I’ve heard many movie reviewers refer to “White Christmas” as being a remake of “Holiday Inn.” Well, I consider myself to be a “White Christmas” aficionado and I watched “Holiday Inn” for the second time last night. I don't know if it was the movie makers' intention to create a remake, but I must say, they really aren’t that similar. Bing Crosby is in both, he sings “White Christmas” in both, and there’s an inn in both. That’s about as far as it goes.
So, let’s take a closer look at “Holiday Inn.” Bing plays Jim, a crooner who’s tired of the stage. He wants his holidays off, rather than doing two shows on those special occasions. He’s planning to marry Lila, the girl in the act, and live on a farm he recently purchased in Connecticut. What he doesn’t know is that his partner, Ted (played by Fred Astaire) has also fallen for Lila and plans to marry her himself. When he finds out, he goes off to his farm and sulks—he and Ted have fought over women for years, but it’s never come down to marriage before.
A year passes—a hard year of chopping wood, pitching hay, and caring for the animals. Jim decides that life on a farm just isn’t as relaxing as he thought it would be, so he comes up with another idea, to turn the farm into an inn that’s only open on holidays. He’ll put on a show themed around each holiday and people will have a place to come to celebrate. He thinks it’s a wonderful idea, and he goes to New York to round up some entertainers to join him.
Linda Mason is looking for a job in the entertainment business, and she applies to work at the inn. Soon she and Jim are an item, but when Lila dumps Ted and he comes to the inn looking for solace, the rivalry starts up again as Ted sets his sights on Linda, not only as a dance partner but as a wife. This throws the friends at odds, and Jim resorts to sabotage to keep Linda from achieving success with Ted, which of course only drives her further into Ted’s arms when she finds out what Jim has done.

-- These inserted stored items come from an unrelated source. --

Calculated properties

Formula & Symmetry & System & Method & Remark & Result \\
\hline
ZnMgSi & P$\bar{6}$2m & - & PET-OMAD-S (machine-learned potential) & - & compression modulus 72 GPa \\
Ba$_2$GeO$_4$ & I4/mmm & uniaxial strain ∥ [001]: +2%, transverse dimensions constant & PBEsol & - & E(ε) − E(0) 2.894 meV per atom; uniaxial stress (tension positive) 2.980 GPa \\
ordered FeSn$_{0.5}$Si$_{0.5}$ & Immm & - & PBEsol+DMFT & - & largest paramagnetic-state d-shell local moment at long times 0.266 Bohr magnetons; maximum equal-time d-shell moment 1.661 Bohr magnetons; mass enhancement factor 1.557 \\
MoW$_2$C$_2$Si & Cm & - & LDA & doubtful: it includes the strain energy of another functional's geometry & formation energy from the elements 0.1 eV/atom \\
Calculated properties

Task: estimate the harmonic transition-state theory on r2SCAN+rVV10//rev-vdW-DF2 result for the surface reaction CH2C(CH)CH2* + O* ⟶ CH2C(C)CH2* + OH* on the Ru(10-15) slab (remark: the same calculation in rev-vdW-DF2 missed its lab check on barriers).
Answer: log10 of the forward rate constant in s⁻¹ at 200 °C, per site at unit coverages -4.0, log10 of the forward rate constant in s⁻¹ at 300 °C, per site at unit coverages -1.0, log10 of the forward rate constant in s⁻¹ at 400 °C, per site at unit coverages 1.2 and log10 of the backward rate constant in site⁻¹ s⁻¹ at 300 °C and unit coverages -4.1

Q: What does harmonic transition-state theory on rev-vdW-DF2 give for the reaction RhO(EtCp)* → Rh(EtCp)* + O* on Rh(211) (remark: this method missed its lab check on barriers; a bond is so stretched that an adsorbate may be little more than its pieces; the barrier may be far too high, as the path may not begin at the reactant's lowest pose)?
A: The 200 °C forward rate constant, log10(k/s⁻¹) is 6.9, the 300 °C forward rate constant, log10(k/s⁻¹) is 7.9 and the 400 °C forward rate constant, log10(k/s⁻¹) is 8.7.

Q: What does harmonic transition-state theory on rev-vdW-DF2 give for Mo(C2H5)Cl3* dissociation into MoCl3* and C2H5* on Mo(110) (remark: this method missed its lab check on barriers; a bond is so stretched that an adsorbate may be little more than its pieces; only an estimate, as no saddle converged)?
A: The 200 °C forward rate constant, log10(k/s⁻¹) is 10.7, the 300 °C forward rate constant, log10(k/s⁻¹) is 11.1 and the 400 °C forward rate constant, log10(k/s⁻¹) is 11.5.

Q: What does harmonic transition-state theory on optB88-vdW//rev-vdW-DF2 give for the surface reaction CCHCH2CHCCH2CH2CO* + O* ⟶ CCHCH2CHCCHCH2CO* + OH* on the Ir(111) slab (remark: the same calculation in rev-vdW-DF2 missed its lab check on barriers)?
A: The log10 of the forward rate constant in s⁻¹ at 200 °C, per site at unit coverages is -0.3, the log10 of the forward rate constant in s⁻¹ at 300 °C, per site at unit coverages is 2.0, the log10 of the forward rate constant in s⁻¹ at 400 °C, per site at unit coverages is 3.7 and the log10 of the backward rate constant in site⁻¹ s⁻¹ at 300 °C and unit coverages is 3.8.

Task: estimate the harmonic transition-state theory on rev-vdW-DF2 result for the reaction dmap* + CH3OH* → Hdmap* + CH3O* on Ni(111) (Hdmap: 1-dimethylamino-2-propanol, dmap: 1-dimethylamino-2-propoxide) (remark: this method missed its lab check on barriers).
Answer: log10 of the forward rate constant in s⁻¹ at 200 °C, per site at unit coverages 7.7, log10 of the forward rate constant in s⁻¹ at 300 °C, per site at unit coverages 8.4, log10 of the forward rate constant in s⁻¹ at 400 °C, per site at unit coverages 8.9 and log10 of the backward rate constant in site⁻¹ s⁻¹ at 300 °C and unit coverages 10.3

K₃B₃O₄(OH)₄·2H₂O [Cmc2₁, orthorhombic]
functional: r2SCAN meta-GGA
remark: signs depend on the cell's orientation
electrooptic constant r33: -1.40 pm/V
electrooptic constant r42: 0.82 pm/V
electrooptic constant r23: 0.56 pm/V
electrooptic constant r13: 0.52 pm/V
electrooptic constant r51: 0.10 pm/V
First-principles data

cubic diamond (C), substitutional Bi atom, charge state +1 by DFT (r2SCAN) => Bi self-force constant (same in all directions) 57.1 eV/Å²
Computed values

PBEsol gives orthorhombic NiGe (+3.38% shear, axes [100] and [010]) a density of states within about 0.2 eV of the Fermi level of 0.278 states/eV per atom, an energy relative to the unstrained cell of 5.673 meV/atom and a shear stress of 4.076 GPa.

PET-MAD-S 1.6 (machine-learned potential) gives ordered InTe$_{0.6}$S$_{0.4}$ (#139) a volume of 27.3 Å³/atom.

PBE predicts that LaScO$_3$ (#156) (constrained to the GdScO$_3$ lattice) (remark: doubtful) has a hole mass (harmonic mean over directions) of 1.937 m_e.

PBE predicts that La$_2$CoSnO$_6$ (#225) (2.5 GPa) has a volume of 12.5 Å³/atom.

CHGNet 0.3.0 (machine-learned potential) gives Sc2O2Se (I4/mmm) (at 3 GPa) a volume of 14.4 Å³/atom.

PBE0 predicts that ordered W$_{0.5}$Mo$_{0.5}$SSe (#187) has a calculated band gap of 1.74 eV. In the lab, W0.5Mo0.5SSe (alloy, P63/mmc) shows an optical gap of 1.74 eV (nanostructure, UV-Vis absorbance).

MACE-MPA-0 (machine-learned potential) gives ZrCu$_2$Ag (#225) a lowest optical phonon at the zone centre (negative if imaginary) of 125.3 cm⁻¹.

PBE0@PBE predicts that ordered In$_{0.5}$Ga$_{0.25}$Al$_{0.25}$N (#156) (uniaxial strain ε = -2.4% along [0001]) has a calculated smallest direct gap of 2.269 eV.

PBE gives Rb$_4$NiAu$_6$Si$_2$ (#166) a largest spin moment on one atom of 0.000 μB.

PBE+D3(BJ) predicts that As2SeTe2 (R-3m) (remark: without LO-TO splitting) has a highest zone-center phonon of 219 cm-1.

PBE predicts that In$_2$GaPSb$_2$ (#156) (constrained to the In$_2$GaAsSb$_2$ lattice) has an elastic constant C44 of 21.79 GPa, a Poisson's ratio (Hill average) of 0.240, a longitudinal speed of sound in a polycrystal of 3.716 km/s, a transverse speed of sound in a polycrystal of 2.174 km/s and an elastic Debye temperature of 225.9 K.

r2SCAN+SOC predicts that ordered Hf$_{0.5}$Zr$_{1.5}$NbN$_3$ (#156) (remark: doubtful: it includes the strain energy of another functional's geometry) has a formation energy of -1.65 eV/atom.

HSE06@PBE gives Mg$_4$HfSnSi$_2$N$_8$ (#1) (constrained to the Mg$_4$SnGeSi$_2$N$_8$ lattice) a calculated band gap of 4.22 eV.

LDA gives Pt2LaZn (P4/mmm) a density of states within about 0.2 eV of the Fermi level of 0.419 states/eV per atom and a mean Fermi velocity of 6.172 10⁵ m/s.

rev-vdW-DF2 predicts that ordered Ga$_{0.5}$Al$_{0.5}$As (#160) has a calculated band gap of 0.85 eV.

MACE-MPA-0 (machine-learned potential) gives ordered Si$_{0.5}$Ge$_{0.5}$ (#51) a volume of 21.7 Å³/atom.

SevenNet-0+D3(BJ) (machine-learned potential) predicts that MgBi2TiO6 (R-3) (+3% biaxial strain in the (0001) plane) has a volume of 12.9 Å³/atom.

r2SCAN gives In$_4$B$_4$As$_3$Sb$_5$ (#25) (uniaxial strain ∥ [100]: +1.5%, transverse dimensions constant) a mean distance to the nearest neighbour of 2.407 Å, a shortest distance from Sb to its first shell of neighbours of 2.347 Å and a longest distance from Sb to its first shell of neighbours of 2.376 Å.

SevenNet-0 (machine-learned potential) gives RuVSi$_4$ (#123) a volume of 14.8 Å³/atom.

PET-OMat-S (machine-learned potential) predicts that CdIn2S4 (C2) has a volume of 27.1 Å³/atom. Experiment gives CdIn2S4 (Fd-3m) a volume of 22.48 Å³/atom (diffraction).

PBE0@PBE gives a free-standing 2D crystal of GeSb$_2$Se$_4$ a calculated band gap of 0.93 eV.

SevenNet-0 (machine-learned potential) predicts that ordered Ge$_{0.25}$Si$_{0.75}$O$_2$ (#115) (9 GPa) has a volume of 17.1 Å³/atom.

Stillinger-Weber (force field) gives 8H-ZnS (#186) (biaxial ε$_∥$ = -3%, (0001) plane) an energy relative to the unstrained cell of 17.31 meV/atom and a mean in-plane stress, positive in tension of -5.795 GPa.

B3LYP predicts that SbBN$_2$ (#12) (biaxial ε$_∥$ = +2.4%, (100) plane) has a calculated smallest direct gap of 1.906 eV.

DFT results

NiAs-type MnSe / r2SCAN / largest spin moment on one atom: 4.286 μB
MoAl2 (Fm-3m), on the lattice of Al2Cu / PBE (remark: doubtful) / largest spin moment on one atom: 0.356 μB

Calculated properties

Compound & Space group & System & Theory & Density of states within about 0.4 eV of the Fermi level [states/eV per atom] \\
\hline
RuO2 & #136 & point defect Bi_Ru, x_Bi = 12.5% & GGA-PBEsol & 0.632 \\
Hf2P3I3 & #6 & - & r²SCAN+rVV10 & 0.202 \\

Simulation summary

compound	space group	method	result
Ca1 La2 Pd1	Cmcm	r²SCAN	average volume per atom 32.5 Å3/atom
LaMg4Pd2	Cmmm	r²SCAN	lanthanum 5d occupation number per atom 2.2; band center ε_5d − EF of occupied La states -2.09 eV; lanthanum 4f occupation number per atom 0.1; band center ε_4f − EF of occupied La states -1.86 eV; palladium 4d occupation number per atom 9.5; band center ε_4d − EF of occupied Pd states -3.22 eV
Ba2 Ca1 F12 Zn3	R-3m	r²SCAN	ab-plane hole mass 1.3 m_e
Ca2 Cu2 Ge1	C2/c	r²SCAN	hyperbolic bandwidth 0.00 eV; average interband dielectric loss factor ε″ over the 800–2500 nm band 38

DFT results

| formula | space group | functional | result |
|---|---|---|---|
| Ag17Cu3 | P1 | DFT-r2SCAN | Cu 3d contribution to N(EF) in states per eV per Cu atom 0.081; Ag 4d contribution to N(EF) in states per eV per Ag atom 0.037 |
| BaPt6Sb4 | I-42m | DFT-r2SCAN | Ba 5d contribution to N(EF) in states per eV per Ba atom 0.36; Pt 5d contribution to N(EF) in states per eV per Pt atom 0.29; Sb 5s contribution to N(EF) in states per eV per Sb atom 0.069; Sb 5p contribution to N(EF) in states per eV per Sb atom 0.38 |
| FePt12Y3 | P4/mmm | DFT-r2SCAN | Y 4d contribution to N(EF) in states per eV per Y atom 0.22; Fe 3d contribution to N(EF) in states per eV per Fe atom 0.32; Pt 5d contribution to N(EF) in states per eV per Pt atom 0.67 |
| Br3C2Ce2I2Sm2 | C2/m | r2SCAN+rVV10 | Ce 5d contribution to N(EF) in states per eV per Ce atom 0.26; Ce 4f contribution to N(EF) in states per eV per Ce atom 0.16; Sm 5d contribution to N(EF) in states per eV per Sm atom 0.47; C 2p contribution to N(EF) in states per eV per C atom 0.012; I 5p contribution to N(EF) in states per eV per I atom 0.030; Br 4p contribution to N(EF) in states per eV per Br atom 0.031 |
| RhSb2Y6 | P-62m | r2SCAN+rVV10 | Y 4d contribution to N(EF) in states per eV per Y atom 0.57; Rh 4d contribution to N(EF) in states per eV per Rh atom 0.18; Sb 5s contribution to N(EF) in states per eV per Sb atom 0.012; Sb 5p contribution to N(EF) in states per eV per Sb atom 0.067 |
| Cr4ScW | F-43m | DFT-r2SCAN | Sc 3d contribution to N(EF) in states per eV per Sc atom 0.25; W 5d contribution to N(EF) in states per eV per W atom 0.31; Cr 3d contribution to N(EF) in states per eV per Cr atom 0.60 |
| AgAuCuZn | I-4m2 | DFT-r2SCAN | Cu 3d contribution to N(EF) in states per eV per Cu atom 0.087; Ag 4d contribution to N(EF) in states per eV per Ag atom 0.046; Au 5d contribution to N(EF) in states per eV per Au atom 0.068; Zn 3d contribution to N(EF) in states per eV per Zn atom 0.005 |
| Ba(O2)3 | Pbca | DFT-r2SCAN | Ba 5d contribution to N(EF) in states per eV per Ba atom 0.027; O 2p contribution to N(EF) in states per eV per O atom 0.11 |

Simulation summary

- Pt$_{3}$RhNi$_{2}$ [Cmmm, no. 65]: DFT-r2SCAN closest Ni–Pt contact distance 2.61 Å, closest Ni–Rh contact distance 2.71 Å
- Sn$_{5}$Ag$_{4}$Ba$_{2}$ [Immm, no. 71]: DFT-r2SCAN closest Ag–Sn contact distance 2.83 Å, closest Ba–Ag contact distance 3.51 Å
Calculated properties

Crystal	Symmetry	Theory	Remark	Maximum zone-center phonon frequency (no LO-TO splitting) [cm-1]
InSb3Se2Te4	R3m, rhombohedral	rVV10	without LO-TO splitting	169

Computed values

Formula; Symmetry; Case; experiment; Functional; Remark; Magnetic moment per atom [μ_B/atom]
orthorhombic IrTl2SbO8; Cmmm; -; -; SCAN+rVV10; -; 0.15
tetragonal Ba2CuFeO3S; P4/nmm; (100) biaxial strain, ε = -3.6%; -; DFT (r2SCAN); -; 0.61
tetrataenite (NiFe); -; [001], [110] shear strain component = +2.25%; unstrained Fe0.5Ni0.5 (alloy, Fm-3m): saturation moment per atom = 1.69 μB (experimental value quoted from Swartzendruber et al.); HSE12s; -; 1.99
rhombohedral ZrCo5Al2; R-3m; -; -; DFT (r2SCAN); doubtful; 0.85
tetragonal MgTaCo4Ga2; P4/mmm; uniaxial [110] strain of +2.25%; -; PBEsol+SOC; -; 0.13
Zn2CrS4; Fmm2; -; -; BEEF-vdW; -; 0.29
TiBi2FeO6; R-3; -; -; DFT (LDA); -; 0.40
cubic BaSrMnSbO6; F-43m; -; -; DFT-PBEsol; -; 0.40
tetragonal HfMn2Zn3; P4/mmm; same cell size and shape as HfTi2Zn3; -; HSEsol; -; 1.38
cubic MnRuFeAl; F-43m; -; -; DFT-PBEsol; not the ground state; 0.51
MgMnRu4Ga2; P4/mmm; at 7.5 GPa; -; DFT-PBEsol; -; 0.25
trigonal Eu2In6Cd; P-3m1; -; -; WC; -; 1.55
tetragonal CdFeRh4Al2; P4/mmm; -; -; r2SCAN+rVV10; -; 0.57
tetragonal Fe5CoPd2Ni2; P4/mmm; -; -; DFT (r2SCAN); -; 1.93
trigonal InMnVF6; P312; ε = -3.6% along [11-20], all other strain components zero; -; PBEsol+U; -; 0.78
tetragonal HgCr2O4; I4_1/amd; (100) biaxial strain, ε = -3%; -; hybrid DFT (HSE06); -; 0.00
strontium tantalum titanium oxide Sr2TaTiO6 (space group Fm-3m); DFT-PBE (remark: doubtful: the cell and its end members may not have kept one structure); energy of mixing ΔE_mix (reference states: SrTiO3 and SrTaO3, both in space group Pm-3m) -50.20 meV atom⁻¹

The movie is full of songs for each holiday, and some pretty snazzy dance routines, too. But the biggest emphasis is on Christmas, which makes this a good film to enjoy at this time of year. Knowing what we know now about political correctness, and, oh, basic respect for human beings on this planet, I was a little put off by the black face routine presented on Abraham Lincoln’s birthday, but I’m willing to let bygones be bygones and recommend this film as a fun addition to your holiday lineup and possibly a good jumping-off place to discuss human rights with your children.